No, that’s not a random internet comment — it’s the actual title of an 8-page equity report from a South Korean brokerage firm.

For the uninitiated, lucky-Vicky is a mashup of “lucky” and Vicky, the English name of Jang Won-young, a K-pop idol beloved by Gen Z. The phrase has taken off among young Koreans as a quirky way of saying “super lucky.”

Slang like that isn’t what you’d expect to find in a corporate earnings report. But these days, South Korea’s financial analysts are swapping out Wall Street speak for meme-speak in a bid to charm the country’s growing cohort of twentysomething retail investors.

From reports titled “The Important Thing Is, Earnings Don’t Break” to “NVIDIA and Dash,” and “Profit to the Max to the Rise to the Roof,” analysts are embracing youth lingo — and, apparently, their inner TikToker — to make reports click-worthy.

Kiwoom Securities' "Ree-po-toon (report + cartoon)" on Korea Aerospace Industries./Kiwoom Securities

And sometimes, quite literally, click-worthy.

Take the defense and aerospace industry report that went live on April 30. Titled “Late Start, Growth Still Valid,” it greets readers not with the usual wall of charts, but with a cartoon character introducing himself as analyst Lee Han-gyeol. Yes, it’s a full-blown webtoon — a “Ree-po-toon,” as it’s being called — that goes on to explain Korea Aerospace Industries' outlook in plain (and illustrated) terms.

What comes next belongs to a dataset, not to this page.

First-principles data

In the lab, YbIn3 (Pm-3m) shows a volume of 24.51 Å³/atom (diffraction). revTPSS predicts that L12 YbIn3 has a volume per atom of 23.3 A^3/atom.
In the lab, Pd3Pb (Pm-3m) shows a = 4.021 Å (Cu3Au type, alloy in Pd3Pb + Pd3Pb2 two-phase field, X-ray diffraction). PBE gives cubic Pd-Pb compound Pd3Pb [Pm-3m] an a-axis lattice constant of 4.111 Å.
As measured, Cr23C6 (Fm-3m) has a formation enthalpy of -364.84 kJ/mol, or -0.13039 eV/atom. r2SCAN+D3 predicts that cubic chromium carbide (Cr23C6) [Fm-3m] has a formation energy from the elements of 0.07 eV per atom.
When Pb5S2I6 (C2/m) is measured, the volume is 35.26 Å³/atom (diffraction). BEEF-vdW predicts that monoclinic Pb5S2I6 [C2/m] has a volume per atom of 40.0 A^3/atom.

“Deliveries are backloaded this year, so the first half will look weak,” says cartoon Han-gyeol. “But growth is expected in the second half.”

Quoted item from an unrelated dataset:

Compound, Symmetry, Functional, Result
cubic perovskite PaKO₃, -, r²SCAN, crystal density 6.39 g/cm³; cohesive energy 6.52 eV atom⁻¹
LuBiO4, P21/c, HSE06+D3, calculated band gap Eg 2.44 eV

This comic-style approach is being pioneered by Kiwoom Securities, the first major firm in the country to roll it out. Readers who want more than punchlines can tap a button to view the original, full-text report — still written by Han-gyeol, for the record.

Some firms are even assigning MBTI personality types to companies. A profit-focused, risk-averse operation might be labeled an “I,” while a merger-hungry acquirer gets tagged as an “E.” One battery materials firm with a “globally aggressive production strategy” was designated an “ESTJ” — the Myers-Briggs profile often associated with bold leadership.

Investors themselves can also get the MBTI treatment, with recommendations tailored to their financial personality type. INTJ? Here’s a long-term ETF. ESFP? Let’s talk meme stocks.

Even gamification is in play. Hana Securities recently launched a financial arcade game called Stockcraft — a cheeky riff on the hit 1990s computer game Starcraft. Players draft investment strategies, predict market movements, and battle an AI opponent in a race to rack up returns.

This generational shift in tone isn’t just for laughs. Securities firms have good reason to woo younger clients: the 20- and 30-something crowd continues to fuel Korea’s retail investing boom. Of the roughly 3.4 million new brokerage accounts opened at the country’s five major firms last year, nearly half belonged to this age group. Many were drawn by the allure of U.S. tech stocks and global market trends.

Whether slang-filled reports and parody games can turn Gen Z investors into long-term clients is anyone’s guess. But one thing is clear: South Korea’s analysts know that if they want to sell stocks to a new generation, they’d better speak their language — emojis and all.